Besides not being a proper solution, I would just like to make it clear that restarting everything is just not feasible is some cases, like when you are working on a infinite scroll page. If you restart, you are doomed.

Thought I would reiterate on this just so that no one thinks there is a good way to solve this issue. The bug should be fixed.

dgtlmoon commented 12 months ago

I think it's a stupid design in playwright. Any programmer will hate the memory problem and that is not in his control.

@tzbo tough comment, why dont you make something better?

gigitalz commented 12 months ago

@tzbo tough comment, why dont you make something better?

This is the usual dump f. take people come with when they have zero priority to solve a ticket.

tzbo commented 12 months ago

It's tough and it's a long time ticket. There is no better solution in two years to solve memory problem. Do you think it's a good design? Maybe the original intention is to simplify usage. Of courese it's more simple than puppeteer in some senario. But I think at least it should keep some release memory funtions which mean I call these funtions.
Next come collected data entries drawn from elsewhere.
Ca2PdAuAs2 (P-6m2), (0001) facet, outermost layer half a layer of Ca, subsurface PdAs by r²SCAN → work function 2.06 eV
RuNb3S6 (P6_322), (10-10) facet, outermost layer half a layer of Nb2S4, subsurface RuNb2S4 by r²SCAN → work function 4.51 eV
W2MnB2 (P4/mbm), (100) facet, outermost layer Mn, subsurface B by r²SCAN → work function 4.02 eV
SrMg5Ga2 (Immm), (100) surface, ending in SrMg5Ga2 over SrMg5Ga2 by r²SCAN → work function 3.46 eV
lacunar spinel GaNb4S8, (111) facet, outermost layer Nb, subsurface 3 S by r²SCAN → work function 3.19 eV
BaFe2Al9 (P6/mmm), (10-10) facet, outermost layer BaAl, subsurface 2 Al by r²SCAN → work function 3.35 eV
NbCoRuPt (Pmmm), (111) facet, outermost layer NbCoRuPt, subsurface NbCoRuPt by r²SCAN → work function 4.87 eV
Zr3Ga2 (P4/mbm), (110) facet, outermost layer Ga, subsurface Zr2Ga2 by r²SCAN → work function 4.56 eV
Au4Al (P2_13), (111) facet, outermost layer 3 Au, subsurface 3 Au and 3 Au by r²SCAN → work function 4.97 eV
V4SiC2 (Cmcm), (130) facet, outermost layer Si, subsurface V by r²SCAN → work function 4.47 eV
LiBa3Ru2O9 (Cmcm), (001) facet, outermost layer Li, subsurface BaO3 by r²SCAN → work function 3.87 eV
Y6Co2Zn (Immm), (011) surface, ending in Zn over Y by r²SCAN → work function 3.10 eV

I promise I will not use previouse response and ....
context.close? no, it can not release memory. I used it at previous version. Another, I don't want to close it.So I migrate to pupppeter. I wish playwright will be better soon. It supports more browsers.

ldexterldesign commented 12 months ago

👋 @gigitalz,

dgtlmoon isn't well socialised

Ignoring is the only language he speaks

Regards

🥩

lanyuer commented 12 months ago

This is also a very confusing issue for us. As long as we keep opening new pages within the loop, the memory keeps increasing continuously. We have encountered several OOM errors recently.
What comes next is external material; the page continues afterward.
DFT results

Fe2ScTiO6 [R3] / r²SCAN+U / ρ_calc: 4.66 g/cm^3
RbTlTe₅ [Cm, no. 8] / r²SCAN+rVV10 shifted to the HSE06 gap / refractive index n at 41° from [100] (λ = 589 nm): 2.71 / b-axis refractive index at 589 nm: 5.00 / principal refractive index at 589 nm (axis inclined 14° to c): 5.64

pavelfeldman commented 12 months ago

We have all the feedback we need for this issue and it is currently pending due to prioritization. I'll disable the comments since they no longer add actionable details to the issue.

pavelfeldman commented 9 months ago

Unbounded heap growth should be mitigated by https://github.com/microsoft/playwright/commit/ffd20f43f8ee1a7a016cd9b29c372e25ec685a62. The heap will still saturate to a certain size (1K handles per object type, ~50-100Mb on average), but will stop growing afterwards.

dgtlmoon commented 9 months ago

Apart from making demands to people I dont know like some previous commenters, I would like to thank Pavel for adding that heap stack test to npm, that's a super cool idea. And generally thank the maintainers for their incredible work here, it's a highly complex project!

gauravkhuraana commented 7 months ago

I face this issue in Azure Dev Ops agent pipeline. Locally all test run fine.. we have 200+ test and 5-6 run in parallel at a time.. after 8 minutes of running build it fails with

<--- Last few GCs ---> [12856:000002C6125D7660] 111 ms: Scavenge 7.9 (9.1) -> 7.6 (9.8) MB, 0.9 / 0.0 ms (average mu = 1.000, current mu = 1.000) allocation failure; [12856:000002C6125D7660] 142 ms: Scavenge 8.4 (9.8) -> 8.0 (10.1) MB, 0.8 / 0.0 ms (average mu = 1.000, current mu = 1.000) allocation failure; [12856:000002C6125D7660] 192 ms: Scavenge 8.7 (10.1) -> 8.2 (10.1) MB, 35.7 / 0.0 ms (average mu = 1.000, current mu = 1.000) allocation failure; <--- JS stacktrace ---> FATAL ERROR: NewSpace::Rebalance Allocation failed - JavaScript heap out of memory 1: 00007FF621C4194F 2: 00007FF621BC6026 3: 00007FF621BC7D10 4: 00007FF6226721F4 5: 00007FF62265D582

ludmilanesvitiy commented 7 months ago

After update from 1.29.1 to the latest 1.40.0, started to receive the error: page.goto: The object has been collected to prevent unbounded heap growth. And yes, I know that I'm not using page.close() to close the window after each test, because it's necessary to speedup tests. With closing page after each test, the error about memory usage disappeared, but appearing another problems, which I do not need to solve.

So, for now decided to downgrade to prev version. Any fix to the lib will be appreciated. Let me know if it's done in some new release. Thanks.

PS. I have about 800 scenarios, each of them has about 15 separate steps. In average, on the 300-350th test they become to fail.

mxschmitt commented 7 months ago

We need unfortunately a reproduction case in order to debug issues like that. A small repository would be ideal. I'm going to lock this for now, so others can re-file and we can work on the missing scenarios, thanks!